Lines from the beginning of the data below through the one containing "Zn5S4Se (Imm2), (100)" are to be printed exactly as they appear.

Input material section start

DFT results

tetragonal Li<sub>4</sub>BaSe<sub>2</sub>I<sub>2</sub> (No. 123) / BLYP+D3 (remark: doubtful: it includes the strain energy of another functional's geometry) / E<sub>f</sub> -1.7 eV per atom
orthorhombic Ta<sub>4</sub>V (No. 69), (010)-oriented surface, 4.6 Å film / PBE / workfunction 4.1 eV
Zn5S4Se (Imm2), (100) surface, 3.8 Å film / PBEsol / E<sub>vac</sub> − E<sub>VBM</sub> 6.0 eV
orthorhombic Ga<sub>3</sub>P<sub>2</sub>Sb (No. 44), (010)-oriented surface, 12.2 Å film / r2SCAN+rVV10 (remark: doubtful: it includes the strain energy of another functional's geometry) / surface formation energy 1.0 J/m2
hexagonal ZrN (No. 194), neutral N monovacancy, 36-atom cell / PBE / DOS within ~0.4 eV of E<sub>F</sub> 0.286 states/eV per atom
willemite-II Si<sub>3</sub>N<sub>4</sub>, neutral N interstitial, 28-atom cell, N-rich / PBEsol / formation energy 4.7 eV
monoclinic SnGeSe<sub>2</sub> (No. 11), 2D sheet, 1 layer / rev-vdW-DF2 / calculated direct band gap 1.154 eV
Al8As7Bi (Pmm2) / PBEsol / calculated max. energy gap near E<sub>F</sub> 0.515 eV / calculated occupied-unoccupied gap 0.515 eV
rhombohedral MgZnO<sub>2</sub> (No. 160), (11-20)-oriented surface, 4.9 Å film / WC / CBM depth below vacuum 3.5 eV
orthorhombic Nb<sub>2</sub>AsP (No. 44) / PET-MAD-S 1.6 (machine-learned potential) / Voigt–Reuss–Hill shear modulus 93.18 GPa / VRH Young's modulus 234.8 GPa
CdI2-type HfS<sub>2</sub>, 2D sheet, 1 layer / HSE06@PBE / calculated direct band gap 3.172 eV
bcc Fe, (111)-oriented surface, 10.5 Å film / PBE / calculated bandgap energy 0.0 eV; vs experiment: bulk Fe (Im-3m): band gap 0 eV (a metal, no gap)
trigonal B<sub>2</sub>NP (No. 156), Ge replacing P, 1 in 9 / PBEsol / lattice parameter a 2.869 angstrom / lattice parameter c 4.897 angstrom / average bond length at the dopant site (4 nearest neighbors) 1.963 angstrom / lattice volume change on a per-atom basis 0.427 %
cubic Cu<sub>3</sub>PdN (No. 221) / r2SCAN / calculated bandgap energy 0.0 eV
trigonal Cu<sub>2</sub>InAlO<sub>4</sub> (No. 164) / PBEsol / lattice parameter a 3.063 angstrom / lattice parameter c 11.52 angstrom
trigonal RuZrTiN<sub>3</sub> (No. 156), S replacing N (next to 3 Ru and 3 Ti), 16.7% S / revPBE / DOS within ~0.4 eV of E<sub>F</sub> 0.354 states/eV per atom
rhombohedral MgCdZn<sub>4</sub>O<sub>6</sub> (No. 146), neutral Zn monovacancy (site 1 of 2), 24-atom cell / LDA (remark: doubtful: the moment doesn't fit the electron count, so bands are partly filled on this k-mesh) / calculated max. energy gap near E<sub>F</sub> 1.147 eV / calculated occupied-unoccupied gap 0.000 eV
orthorhombic TaV (No. 65), (100)-oriented surface, 6.4 Å film / PBE / surface formation energy 2.6 J/m2
orthorhombic K<sub>2</sub>Te (No. 71), Sb replacing Te, under +1% of biaxial strain in the (110) plane, 1 in 8 / vdW-DF-cx / M<sub>tot</sub> per cell 1.001 μB / largest local spin magnetic moment μ<sub>spin</sub> 0.273 μB
H-phase Ti<sub>2</sub>AlC / r2SCAN / lattice parameter a 3.057 angstrom / lattice parameter c 13.71 angstrom; vs experiment: a = 3.04 Å (Cr2AlC type)
tetragonal NaBi (No. 123), (110)-oriented surface, 4.8 Å film / PBE+D3 / surface formation energy 0.4 J/m2
Ge3Si3N8 (P-6), neutral N vacancy (next to 2 Ge and 1 Si), 28-atom cell / PBE (remark: doubtful) / M<sub>tot</sub> per cell 0.333 μB / largest local spin magnetic moment μ<sub>spin</sub> 0.076 μB
InAl2N3 (P3m1), neutral N vacancy (site 3 of 6), 36-atom cell / PBEsol / M<sub>tot</sub> per cell 0.993 μB / largest local spin magnetic moment μ<sub>spin</sub> 0.061 μB
cubic Laves phase NbCo<sub>2</sub> / PBE / lattice parameter a 6.731 angstrom; vs experiment: a = 6.777 Å (MgCu2 type)
BiSbTe3 (R3m), sheet, 1 layer / r2SCAN+D3(BJ) / hole effective mass (harmonic mean over directions) 0.391 m_0
trigonal SiO<sub>2</sub> (No. 152), neutral O interstitial, 27-atom cell / HSE06@PBE / calculated max. energy gap near E<sub>F</sub> 7.335 eV / calculated occupied-unoccupied gap 7.335 eV; vs experiment: undoped SiO2 (quartz, P3121): band gap 9.0 eV (approximate)
GeSc2Se2Te2 (Imm2) / LDA / calculated bandgap energy 0.2 eV
antifluorite K<sub>2</sub>O, (110)-oriented surface, 11.2 Å film / r2SCAN+D3(BJ)-ATM / CBM depth below vacuum 1.1 eV
tetragonal NiCuAl<sub>2</sub> (No. 123), (110)-oriented surface, 4.1 Å film / PBE / DOS within ~0.2 eV of E<sub>F</sub> 0.361 states/eV per atom
hexagonal WN (No. 186), neutral N monovacancy, 36-atom cell / r2SCAN / DOS within ~0.4 eV of E<sub>F</sub> 0.647 states/eV per atom
trigonal In<sub>3</sub>AlN<sub>4</sub> (No. 156), (11-20)-oriented surface, 3.4 Å film / PBEsol / E<sub>vac</sub> − E<sub>VBM</sub> 5.6 eV
monoclinic Co<sub>4</sub>Pd<sub>3</sub> (No. 12), (100)-oriented surface, 5.2 Å film / PBEsol / DOS within ~0.2 eV of E<sub>F</sub> 1.248 states/eV per atom / spin polarization near the Fermi level -71.14 % / largest local spin magnetic moment μ<sub>spin</sub> 1.948 μB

We ran HSEsol on MnCu$_{2}$SnTe$_{3}$Se (space group Cm, #8) and found that its atomic volume is 27.3 A^3/atom.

With r2SCAN+rVV10, we obtain for the rhombohedral MgCu2Zn4 (10-11) surface (R-3m, no. 166) (10.8 Å film) (remark: doubtful: the cells may differ in a second way, such as a distortion that only some of them made, so their differences needn't come from the stated change) a specific surface energy of 1.23 J/m^2. With PET-OMat-S (machine-learned potential), we obtain for orthorhombic Hf5TiPdSb (Pmm2, no. 25) a cell volume per atom of 20.2 Å³ per atom. Calculations on a substitutional Mg impurity at the La site (Mg(La)) in rhombohedral perovskite LaCuO3 (1 in 8) with DFT-r2SCAN yield a density of states N(E) averaged over approximately EF ± 0.4 eV of 0.239 states/eV per atom. With DFT-PBEsol, we obtain for the hexagonal Y3NiGa3Si2 (10-10) surface (P-62m, no. 189) (17.6 Å film) a density of states N(E) averaged over approximately EF ± 0.2 eV of 0.434 states/eV per atom.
Calculated properties

Task: estimate the HSEsol result for hexagonal tungsten carbide (biaxially strained by +1.5% in the (11-20) plane).
Answer: density of states within about 0.2 eV of the Fermi level 0.085 states/eV per atom, energy relative to the unstrained cell 14.16 meV/atom and mean in-plane stress, positive in tension 14.71 GPa

Task: estimate the MACE-MPA-0 (machine-learned potential) result for URhIn [P-62m] (+0.5% biaxial strain in the (0001) plane).
Answer: volume 21 Å³ per atom

Q: What does PBEsol give for BaIrSiO6 [P312]?
A: The density of states within about 0.2 eV of the Fermi level is 0.633 states/eV per atom, the spin polarisation near the Fermi level is 26.62 % and the largest spin moment on one atom is 0.714 μB.

Task: estimate the rVV10 result for Ti2VMoSe8 [Cm].
Answer: net magnetic moment 0.1 μB per atom

Q: What does LDA give for W2CoNiAl4 [P4/mmm]?
A: The density of states within about 0.2 eV of the Fermi level is 0.390 states/eV per atom.

Q: What does r2SCAN give for La2TaNbO8 [C2] (biaxially strained by -0.8% in the (100) plane) (remark: doubtful)?
A: The hole mass (harmonic mean over directions) is 2.075 m_e.

Q: What does rev-vdW-DF2 give for In2ZrCl6 [R-3] (lattice fixed to that of In2ZrBr6)?
A: The calculated smallest direct gap is 2.967 eV.

Task: estimate the PBEsol result for CdPt2Al [P4/mmm] (remark: without LO-TO splitting).
Answer: highest zone-center phonon frequency 348 cm⁻¹

Task: estimate the PBEsol result for Pb3Sn2HgSe6 [C2/m].
Answer: lowest optical phonon at the zone centre (negative if imaginary) 25.12 cm⁻¹

Task: estimate the PBEsol result for Nd3GeN [Pm-3m].
Answer: density of states within about 0.2 eV of the Fermi level 5.025 states/eV per atom, spin polarisation near the Fermi level 96.56 % and largest spin moment on one atom 3.178 μB

Task: estimate the HSE06 result for ZnSnAsP [I212121] (uniaxial [100] strain of +1.2%).
Answer: calculated band gap 1.1 eV

Task: estimate the mBEEF result for In3NSb2 [Cm] (remark: doubtful: the cells may differ in a second way, such as a distortion that only some of them made, so their differences needn't come from the stated change).
Answer: density of states within about 0.2 eV of the Fermi level 0.354 states/eV per atom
Ti2TaPb3O9 (space group P-3m1) by DFT-PBEsol -> volume 12.5 Å³ per atom
Co2TiZr2Si3 (space group Cmc2_1), under biaxial strain of -1% in the (001) plane by PET-MAD-S 1.6 (machine-learned potential) -> energy relative to the unstrained cell 2.848 meV/atom, mean in-plane stress, positive in tension -3.120 GPa
Al6Se5S (space group P3m1), -1.5% biaxial strain in the (0001) plane by r2SCAN+D3(BJ) -> theoretical smallest direct gap 2.787 eV
Cu2N2C2SO (space group Pm) by rev-vdW-DF2 -> density 3.012 g/cm³, mean distance to the nearest neighbour 1.419 Å, lattice constant a 3.690 Å, lattice constant b 5.908 Å, lattice constant c 5.753 Å, β of the conventional cell 93.05 °
Ga3Co2Mg2 (space group C2/m) by SevenNet-l3i5 (machine-learned potential) -> shear modulus (Hill average) 26.97 GPa, Young's modulus (Hill average) 73.30 GPa, Poisson's ratio (Hill average) 0.359, longitudinal speed of sound in a polycrystal 4.636 km/s, transverse speed of sound in a polycrystal 2.176 km/s, elastic Debye temperature 291.6 K
W4Ti (space group I4/m) by DFT (r2SCAN) -> volume 15.8 Å³ per atom
Rb2LiAsF6 (space group Fm-3m), -3.6% uniaxial strain along [001] by PET-OMat-S+D3(BJ) (machine-learned potential) -> energy relative to the unstrained cell 2.002 meV/atom, uniaxial stress, positive in tension -1.277 GPa
rock-salt RbF, under uniaxial strain of +2% in the [110] direction by HSEsol -> theoretical band gap 7.55 eV [expt.: unstrained RbF (Fm-3m): band gap 10.3 eV]
Ag2O3 (space group Fdd2) by DFT-PBEsol -> volume 12.3 Å³ per atom [expt.: volume 12.36 Å³/atom (diffraction)]
AlCoRuW (space group Pmmm) by hybrid DFT (HSE06) -> theoretical band gap 0.00 eV
CuCo3 (space group Pmmn) by DFT (r2SCAN) -> density of states within about 0.4 eV of the Fermi level 0.697 states/eV per atom, spin polarisation near the Fermi level -61.81 %, largest spin moment on one atom 1.876 μB
BaHSeI (space group P63mc), on the lattice of BaHSI by LAK (remark: doubtful) -> hole mass (harmonic mean over directions) 2.056 m_e
NiFe (space group R-3m) by DFT (r2SCAN) -> theoretical band gap 0.00 eV
Al4PAsSb2 (space group I-42m) by LAK (remark: doubtful: it includes the strain energy of another functional's geometry) -> formation energy -0.39 eV per atom
AlNiPtRu (space group F-43m) by MACE-MPA-0 (machine-learned potential) (remark: without LO-TO splitting) -> highest zone-center phonon frequency 241 cm⁻¹
C17Fe5NiO16 (space group P-1) by DFT-PBEsol -> theoretical band gap 1.73 eV
ordered ZnS0.25Te0.75 (space group R3m) by DFT-PBEsol -> mean electron effective mass 0.11 electron masses
TiSi2O6 (space group C2), applied [001]–[010] shear of +3.6% by rSCAN (remark: doubtful) -> hole mass (harmonic mean over directions) 2.442 m_e
Sn2PtCu4Ag (space group Pmm2) by DFT-PBEsol -> volume 14.9 Å³ per atom
Mn2CoS2O4 (space group Cm), +1.6% uniaxial strain along [010], other dimensions held by rVV10 -> net magnetic moment 0.56 μB per atom
GaFeO3 (space group P6_3/mmc), magnetic ordering: 90° spiral by LDA+U -> largest spin moment on one atom 4.284 μB [expt.: GaFeO3 (Pna21): ordered moment 3.9 μB (for Fe, Fe1 site)]
C2N2Se2 (space group P2_12_12_1) by rev-vdW-DF2 -> lattice constant a 4.857 Å, lattice constant b 6.431 Å, lattice constant c 15.56 Å, density 2.869 g/cm³, mean distance to the nearest neighbour 1.399 Å [expt.: a = 5.045, b = 6.46, c = 15.589 Å (125 K, diffraction, on the paper's own axes)]
InZn2SrGe (space group I4mm) by WC -> density of states within about 0.2 eV of the Fermi level 0.223 states/eV per atom
Ge5Si4C (space group Imm2), under biaxial strain of -1.5% in the (001) plane by DFT (r2SCAN) -> volume 18.8 Å³ per atom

formula & space group & theory & result \\
\hline
LiZn2ReN4 & Pmn21 & r²SCAN shifted to the HSE06 gap & refractive index along the a axis at 589 nm 2.60; refractive index at 589 nm for light polarized along b 2.73; real part of the refractive index for E ∥ c at 589 nm 2.73 \\
CoGa2Ir2MnTi2 & P-4m2, no. 115 & r²SCAN & net spin moment 0.22 μB/atom \\
C26H16CuN4O4 & P-1, no. 2 & HSE06 & calculated VBM–CBM gap 3.36 eV \\
GeNi2Si & P21/m, no. 11 & r²SCAN & bulk modulus B_0 163 GPa \\
Ca2Rh3 & Immm & r²SCAN & nearest-neighbour Rh–Rh distance 2.45 Å; nearest-neighbour Ca–Rh distance 3.02 Å \\
Al2Pd3Ti4 & C2/m, no. 12 & r²SCAN & enthalpy of formation -0.60 eV/atom \\
BaN4O4Si4Sr & P1, no. 1 & r²SCAN & modulus of elasticity in shear 52.6 GPa; elastic modulus (E) 134 GPa; lateral contraction ratio ν 0.28; crystal density 4.05 g/cm^3; bulk modulus 92.3 GPa; universal anisotropy 3.4 \\
WOF3 & C2/m & r²SCAN+U+rVV10 & nearest-neighbour W–O distance 1.84 Å; nearest-neighbour W–F distance 1.87 Å \\
AuPd4Se & C2/c, no. 15 & r²SCAN & unscreened Drude plasma energy 3.77 eV; minimum unscreened plasma energy over polarizations 3.48 eV; localized surface plasmon resonance quality factor −ε_1/ε_2 at 633 nm 0.35; α_s (opaque sample) 36 %; VLT (10 nm film) 24 %; hyperbolic window width 0.00 eV \\
Sc3ZnZr2 & P4/mmm, no. 123 & r²SCAN & V_zz at the Zr nucleus -0.94 ×10²¹ V/m²; Zr-site field-gradient asymmetry parameter 0.00; Zr quadrupolar coupling magnitude 4.02 MHz; position of the highest-frequency peak in the zirconium NQR spectrum 1.21 MHz; V_zz at the Zn nucleus -2.03 ×10²¹ V/m²; Zn-site field-gradient asymmetry parameter 0.00 \\
MgCrO4·5H2O & P-1, no. 2 & r²SCAN+rVV10 & second-order elastic constant C45 -2.3 GPa; second-order elastic constant C46 -3.9 GPa; second-order elastic constant C56 0.1 GPa \\
RbKV2O6 & C2/c & r²SCAN+SOC & hole-band spin splitting 0.00 meV; VB spin-splitting coefficient α 0.00 eV Å; spin splitting of the conduction band 0.00 meV; spin-splitting parameter α of the conduction band 0.00 eV Å \\
Tl6MnCl8 & Fm-3m & r²SCAN+U+rVV10 & Mn atomic magnetic moment μ(Mn) 4.53 μ_B \\
In4Mg3Pd2 & C2/m, no. 12 & r²SCAN & worst-axis ρ_0λ 20.1 ×10⁻¹⁶ Ω m² \\
GaIn2S6Y & C2/c, no. 15 & r²SCAN+rVV10 & average Y Bader charge 2.07 e; average In Bader charge 1.41 e; average Ga Bader charge 1.30 e; average S Bader charge -1.03 e \\
AsLaSe3 & Pnma, no. 62 & r²SCAN & average Bader volume per La atom 21.6 Å^3; average Bader volume per As atom 17.7 Å^3; average Bader volume per Se atom 27.8 Å^3 \\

First-principles data

LiB₂PN₄ (I-42m, #121) by r²SCAN => volume 7.1 Å³ per atom
CoPt2O (C2/m) by r²SCAN => magnetic moment 0.00 μB per atom
ScNbSi₂O₈ (I-4m2, #119) by r²SCAN => hole self-trapping energy 0.30 eV, depth of the self-trapped hole's level 1.05 eV
WAs₂S₂ (Pc, #7), hydrogen in an interstitial position by the study of a defect (r²SCAN+rVV10, against HSE06's band edges) => defect's formation energy in mid-gap, under the growth that favours it 1.65 eV
zinc blende ZnTe by DD-r²SCANH with spin-orbit coupling => excess of the least direct gap over the band gap by DD-r2SCANH 0.00 eV
Ti₅GeC₂N₂ (P6₃/mmc, #194) by r²SCAN => formation energy -1.36 eV per atom
LaPt₃ (210) surface (Pm-3m, #221) by r²SCAN => work function 3.64 eV
CaNi₄B (P6/mmm, #191) by r²SCAN => shear modulus 66 GPa, Young's modulus 174 GPa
First-principles data

BaSi6ON8 (space group Imm2)
functional: r2SCAN with the gap of HSE06, with independent particles
film's extinction coefficient k at 193 nm: 0.31
film's refractive index n at 193 nm: 2.55

HfNb2C3 (space group P-3m1)
functional: PBEsol with the coupling to phonons
Sommerfeld coefficient γ: 6.22 mJ/(mol K²)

Computed values

InAl4P2As3 (11-20) surface (R3m), film 8.0 angstroms in thickness by PBEsol => theoretical band gap 1.1 eV
BiF3 (Pnma) by HSE06 => theoretical band gap 6.0 eV
ScAgSn (P-62m) by r2SCAN => theoretical band gap 0.0 eV
YSbI6 (R3) by HSE06@PBE => theoretical band gap 3.4 eV
bismuth triiodide (P-31m), nanosheet, 1L by HSE06 => theoretical band gap 3.3 eV [experiment: BiI3 (6-layer polytype, R-3): band gap 2.8 eV (film, 1 layer, scanning tunnelling spectroscopy)]
copper indium sulfide (11-20) surface (P63/mmc), film 5.9 angstroms in thickness by LDA => theoretical band gap 1.0 eV [experiment: bulk CuInS2 (chalcopyrite): band gap 1.5 eV (direct, rounded value)]
In2AlAs2Sb (P3m1), (11-20) surface, 8.6 Å film by PBE => theoretical band gap 1.0 eV
β-gallium(III) oxide (100) surface (C2/m), film 6.1 angstroms in thickness by HSE06@PBE => theoretical band gap 3.7 eV [experiment: bulk Ga2O3 (β, C2/m): optical gap 4.7 eV (single crystal, (100) face, UV transmission)]
In2BP2As (100) surface (I-4m2), film 3.8 angstroms in thickness by PBE => theoretical band gap 0.3 eV
MoSSe (Cm), nanosheet, 2-layer slab by rev-vdW-DF2 => theoretical band gap 1.1 eV [experiment: MoSSe (P3m1): optical gap 1.68 eV (film, 1 layer, photoluminescence)]
orthorhombic magnesium silicon nitride (100) surface (Pna21), film 5.3 angstroms in thickness by PBEsol => theoretical band gap 2.4 eV [experiment: bulk MgSiN2 (Pna21): band gap 5.6 eV (X-ray emission and absorption)]
t-hafnia (100) surface, film 5.4 angstroms in thickness by revPBE => theoretical band gap 2.8 eV [experiment: bulk HfO2 (amorphous): band gap 5.7 eV (electron energy loss spectroscopy)]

Computed values

1. W4TeS7 (space group Pm): PET-MAD-S 1.6 (machine-learned potential) (remark: doubtful: it includes the strain energy of another functional's geometry) energy of mixing ΔE_mix (reference states: WTe2 and WS2, both in space group Pmn21) -9.133 meV atom⁻¹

Simulation summary

Formula	System	Functional	Remark	Shortest adsorbate–surface Sn–Cu distance [Å]	Shortest adsorbate–surface O–Cu distance [Å]	Largest change in Sn-O bond length on adsorption [Å]	Largest change in C-O bond length on adsorption [Å]	Largest change in C-H bond length on adsorption [Å]
Sn(OtBu)4 adsorbed on bare Cu(111)	adsorbed without dissociation, 0.67/nm²	r2SCAN+rVV10	partly dissociated, with a bond stretched by over 18%; at best metastable, as a reacted form is lower in r2SCAN+rVV10	2.52	1.99	0.377	-0.023	0.015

Simulation summary

ωB97X-D3(BJ) gives the abstraction reaction SiH2Cl2 + SiH3 → SiH2Cl + SiH3Cl in the gas phase a Si-Cl distance (new bond in the second product) of 2.05 Å, a Si-Cl Mayer bond order (new bond in the second product) of 1.13 and a Hirshfeld charge on the Si in the second product of 0.34 e.

HSE predicts that interstitial-type H defect near the interface of a monoclinic HfO2(001) layer on non-crystalline SiO2 (site in a-SiO2 at 0.9 Å from interface no. 1, bound to 1 O in the +1 state and to 1 Si in the -1 state) (remark: one site in one model) has a net spin moment (charge state +1) of 0.00 μB, a length of the H atom's shortest bond, to O (charge state +1) of 0.961 Å and an intrinsic atomic orbital (IAO) charge of the H atom (charge state +1) of 0.40 e.

r²SCAN predicts that a Ga atom (bonded to 4 O at 1.84 to 1.90 Å) in amorphous In-Ga-Zn oxide (In:Ga:Zn = 1:2:1) (defect-free, quenched sample 3) (remark: such values missed their lab check; a learned potential made the glass) has a quadrupole coupling C_Q of ⁷¹Ga of 18.7 MHz and a field-gradient asymmetry η of 0.57.

r2SCAN on r2SCAN+rVV10 geometries gives intact adsorbed SiH(NMe2)3 on bare NiSi(010), in the setting Pnma, whose b is the shortest axis (coverage 0.89 per nm²) (remark: the thin slab distorts; the surface is metastable, as it has a lower form; at best metastable, as a reacted form is lower) a work function with the adsorbate of 3.33 eV.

Simulation summary

monoclinic Sc$_6$GaY$_3$N$_{10}$ [Pm] / TPSS (remark: doubtful: it includes the strain energy of another functional's geometry) / E$_{mix}$ (ref. Y$_2$Sc$_3$N$_5$ and Ga$_2$Sc$_3$N$_5$, both C2/m) 22.99 meV/atom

Input material section end

Completed task
DFT results

tetragonal Li<sub>4</sub>BaSe<sub>2</sub>I<sub>2</sub> (No. 123) / BLYP+D3 (remark: doubtful: it includes the strain energy of another functional's geometry) / E<sub>f</sub> -1.7 eV per atom
orthorhombic Ta<sub>4</sub>V (No. 69), (010)-oriented surface, 4.6 Å film / PBE / workfunction 4.1 eV
Zn5S4Se (Imm2), (100) surface, 3.8 Å film / PBEsol / E<sub>vac</sub> − E<sub>VBM</sub> 6.0 eV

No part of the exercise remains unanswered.